Question

If (m+1)th term of an AP is twice the (n+1)th term, prove that (3m+1)th term is twice the (m+n+1)th term.

Answer 1

Hint: We will find the (m+1)th term of AP then we will find the (n+1)th term of the AP then we will build an equation for this relation and we will solve for (3m+1)th term and then it will be twice that of (m+n+1)th term.
Formula used:
The nth term of an AP is given by the formula $ {a_n} = a + (n - 1)d $ where, a is the first term and d is the common difference.

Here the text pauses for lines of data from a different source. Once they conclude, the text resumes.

First-principles data

A neutral Mg-on-Zn antisite (site 2 of 4) in Zn8ScMg3 [P3m1] (36-atom simulation cell) was studied in r2SCAN, where its mean outward NN displacement Δr around the defect equals 0.052 Å and its maximum change in position of a host atom equals 0.075 Å.
Y2PTe [R-3m] was studied in LDA, where its D(E) averaged from about 0.4 eV below to about 0.4 eV above E_F equals 0.363 states/eV per atom.
Neutral interstitial Nb in NbTaN [P-3m1] (24-atom simulation cell) was studied in OFR2, where its D(E) averaged from about 0.4 eV below to about 0.4 eV above E_F equals 0.498 states/eV per atom.
Substitutional Ga on the Al site (7-fold site) in Al5Zn2Sr [Immm] (1 out of 20) was studied in optB88-vdW (remark: doubtful: it includes the strain energy of another functional's geometry), where its substitution energy E_sub equals -0.01 eV.
A neutral Si-site vacancy (site 6 of 9) in GeSi9C2 [Pmm2] (supercell size: 48 atoms, reference: pure elements) was studied in HSE06 (remark: doubtful: it includes the strain energy of another functional's geometry), where its defect formation enthalpy ΔH_f equals 2.45 eV.
Within BEEF-vdW, a neutral Hf-on-Ta antisite (site 2 of 3) in HfTa5C6 [P4/mmm] (48-atom cell) is found to have a D(E) averaged from about 0.4 eV below to about 0.4 eV above E_F of 0.295 states/eV per atom.
CoRh [P3m1] was studied in r2SCAN, where its D(E) averaged from about 0.4 eV below to about 0.4 eV above E_F equals 1.051 states/eV per atom, its spin polarization ratio near the Fermi energy equals -28.17 % and its largest single-site spin moment (m_max) equals 2.163 Bohr magnetons.
Within LDA, Fe4ScAs2(100) [P42/mnm] (film 3.5 angstroms in thickness) is found to have a net spin moment of 1.22 μB per atom.
Within HISS, NiTaSi(10-10) [P-62m] (film 15.9 angstroms in thickness) is found to have an electron work function of 3.71 eV.
Within r2SCAN, Zn4BeS5(100) [I-4m2] (film 3.7 angstroms in thickness) is found to have a computed smallest valence-to-conduction band gap at the same k-point of 3.463 eV.
Within HSE06, substitutional S on the O site (site 3 of 4) in W2YLiO8 [P2/c] (6.25% S substitution) is found to have a computed maximum bandgap in the neighbourhood of the Fermi energy of 3.412 eV and a computed ε(lowest unoccupied) − ε(highest occupied) of 3.412 eV.
Within MACE-MPA-0 (machine-learned potential), Ni2RhNb(001) [Pmmn] (film 9.2 angstroms in thickness) is found to have a surface energy per unit area of 2.49 J/m2.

{"compound": "Rh3GdSi7", "space_group": "R-3c", "method": "PBE+U", "maximum local spin moment [Bohr magnetons]": 6.880}
{"compound": "Cr2TiSr3O9", "space_group": "P-3m1", "method": "r2SCAN", "maximum local spin moment [Bohr magnetons]": 2.650}
{"compound": "MnNbZr", "space_group": "Imma", "system": "+1.6% [001] uniaxial strain, lateral dimensions fixed", "method": "SevenNet-0 (machine-learned potential)", "remark": "doubtful: it relaxed to a cell whose proportions differ from the given one's by over 8%", "strain energy per atom [meV/atom]": 2.049, "uniaxial tensile stress (negative in compression) [GPa]": 2.318}
{"compound": "ZnHg2Be", "space_group": "P2_1", "system": "uniaxial [001] strain of -1%", "method": "PBEsol", "distance from Be to its farthest first-shell neighbor [angstrom]": 2.565, "mean ε_trans [%]": 0.245}
{"compound": "Mg4PCl5", "space_group": "P-62m", "method": "PBE", "remark": "doubtful", "hole effective mass (harmonic mean over directions) [m_0]": 3.447}
{"compound": "TaSnC2", "space_group": "P-4m2", "method": "MACE-MPA-0 (machine-learned potential)", "formation enthalpy [eV per atom]": 0.42}
{"compound": "Sn2InAu9", "space_group": "P2", "system": "biaxial ε∥ = +2.4%, (001) plane", "method": "r2SCAN", "distance from In to its farthest first-shell neighbor [angstrom]": 3.180, "perpendicular strain ε⊥ along the (001) normal [%]": -3.793}
{"compound": "germanium monosulfide", "system": "two-dimensional (2D) nanosheet, in-plane εxx = εyy = +0.5%", "method": "PBE", "remark": "doubtful: it relaxed to a cell whose proportions differ from the given one's by over 8%", "IP [eV]": 5.13}
{"compound": "SnTiCa2O6", "space_group": "P4/mmm", "method": "rigid-ion Morse (force field)", "remark": "without LO-TO splitting", "top zone-centre optical mode [1/cm]": 861}
{"compound": "NbHfCN", "space_group": "R3m", "method": "PBEsol", "formation enthalpy [eV per atom]": -1.23}
{"compound": "ZnCd3S2Se2", "space_group": "Pm", "method": "HSE06@PBE", "calculated Eg (direct) [eV]": 1.791}
{"compound": "Mn4YLa3Si4", "space_group": "P4mm", "method": "PBE", "maximum local spin moment [Bohr magnetons]": 2.000}
{"compound": "NiNbSi", "space_group": "Pnma", "method": "PBE", "maximum local spin moment [Bohr magnetons]": 0.000}
{"compound": "Al2Ga3P5", "space_group": "I-4m2", "method": "LAK", "hole effective mass (harmonic mean over directions) [m_0]": 0.309}
{"compound": "Zn4CuO5", "space_group": "R3m", "method": "BLYP", "magnetic moment [μ_B/atom]": 0.00}
{"compound": "NiCoGe2", "space_group": "Pmc2_1", "method": "PBE", "electronic DOS in a window of about ±0.2 eV centered on the Fermi energy [states/eV per atom]": 0.363}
Formula	Space group	System	Functional	Remark	Result	experiment
zinc-blende SiGe	-	under 6 GPa	PBEsol+D3(BJ)	without LO-TO splitting	top zone-centre optical mode 442 cm⁻¹	Si0.5Ge0.5 (diamond-type random alloy, Fd-3m): highest zone-centre phonon 490 cm⁻¹ (film, 300 K, Raman scattering)
Ge7C	Amm2	-	PET-MAD-S 1.6 (machine-learned potential)	-	heat of formation 0.40 eV per atom	-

Complete step-by-step answer:
Given (m+1)th term of an AP is twice of (n+1)th term, Let a be first term & d be common difference $ {a_m} + 1 = 2{a_{n + 1}} $
 $ a + (m + 1 - 1)d = 2\left[ {a + \left( {n + 1 - 1} \right)d} \right] $ ​
 $ \Rightarrow a + md = 2a + 2nd $
 $ \Rightarrow md - 2nd = 2a - a $
 $ \Rightarrow d(m - 2n) = a $
 $ \Rightarrow d = \dfrac{a}{{(m - 2n)}} $ --(1)
Now (3m+1)th term of AP is
 $ {a_{3m + 1}} = a + \left( {3m + 1 - 1} \right)d = a + 3md $
Putting value of d from (1) we get
 $ {a_{3m + 1}} = a + 3m\left( {\dfrac{a}{{(m - 2n)}}} \right) $
 $ \Rightarrow {a_{3m + 1}} = \dfrac{{ma - 2na + 3ma}}{{m - 2n}} $
 $ \Rightarrow {a_{3m + 1}} = \dfrac{{4ma - 2na}}{{m - 2n}} $ --(2)
Now (m+n+1)th term of AP is
 $ {a_{m + n + 1}} = a + \left( {m + n + 1 - 1} \right)d $
 $ \Rightarrow {a_{m + n + 1}} = a + \left( {m + n} \right)d $
 $ \Rightarrow {a_{m + n + 1}} = a + \left( {m + n} \right) \times \dfrac{a}{{(m - 2n)}} $
 $ \Rightarrow {a_{m + n + 1}} = \dfrac{{am - 2an + am + an}}{{m - 2n}} $
 $ \Rightarrow {a_{m + n + 1}} = \dfrac{{2am - an}}{{m - 2n}} $
 $ \Rightarrow {a_{m + n + 1}} = \dfrac{1}{2} \times \dfrac{{4am - 2an}}{{m - 2n}} = \dfrac{1}{2}{a_{3m + 1}} $
 $ \Rightarrow {a_{3m + 1}} = 2{a_{m + n + 1}} $
So, the correct answer is “ $ {a_{3m + 1}} = 2{a_{m + n + 1}} $ ”.

Note: While solving this we should take care that we are applying the correct formula of AP. The first term of an AP is a constant term and the difference too is a constant, the only thing that varies throughout an AP are the terms.